EXERCISE REQUIREMENTS:
Use the text on the P2 Champion Award to answer these short questions.
(a) What position does Robert Pojasek currently hold at SAI Global?
(b) For which government did he provide an independent evaluation of a Voluntary Environmental Audit Program?
(c) For how many years was he a judge for the national environmental awards program for the American Forest and Paper Association?

BEGIN EXTRACT PROVIDED

P2 Champion Award:  Robert Pojasek

Currently Principal Consultant at SAI Global, Robert (Bob) Pojasek is recognized for his willingness to speak out on behalf of pollution prevention, the depth to which he uses his technical expertise to implement pollution prevention, and his ability to communicate his knowledge and tools through writing articles or conducting training.  Bob is an internationally recognized process improvement specialist.  He was a pioneer in the area of pollution prevention and is the lead author on the US Environmental Publication, "An Organizational Guide to Pollution Prevention."  He worked for the Government of Mexico to provide an independent evaluation of their Voluntary Environmental Audit Program. One of the accomplishments he is most proud of is the development of the New Mexico Green Zia program which is a voluntary program that recognizes, assists, and supports businesses and organizations that strive for environmental excellence.  Bob has served on the Science Advisory Boards of the US Environmental Protection Agency and the US Air Force.  For seven years, he served as a judge for the national environmental awards program for the American Forest and Paper Association.

END EXTRACT PROVIDED
BEGIN LISTED RECORDS

Learned estimates of DFT results (not calculations):

Ti (P6_3/mmc, no. 194), dilute limit of I doping
functional: ML-r²SCAN
heat of solution from its element: 0.41 eV

GaSb0.125As0.875/GaP heterojunction (substrate: AlP0.6875Sb0.3125(001))
functional: ML-HSE06 + spin-orbit coupling
remark: this method failed a lab check
electron barrier from the first layer into the second: 0.07 eV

Task: estimate the ML-HSE06 with spin–orbit coupling result for the interface of aluminum antimonide with In0.25Ga0.75As0.25Sb0.75 (substrate: GaAs(001)) (remark: this method failed a lab check).
Answer: hole barrier from the first layer into the second -0.3 eV

Q: What does ML-HSE06 with spin–orbit coupling give for the interface of MgCdSe (31.25% Mg) with In0.75Ga0.25As0.5625P0.4375 (substrate: InP(001)) (remark: this method failed a lab check)?
A: The hole barrier from the first layer into the second is -0.8 eV.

END LISTED RECORDS

REPLY:
(a) He is currently Principal Consultant at SAI Global.
(b) He provided the evaluation for the Government of Mexico.
(c) He served as a judge for seven years.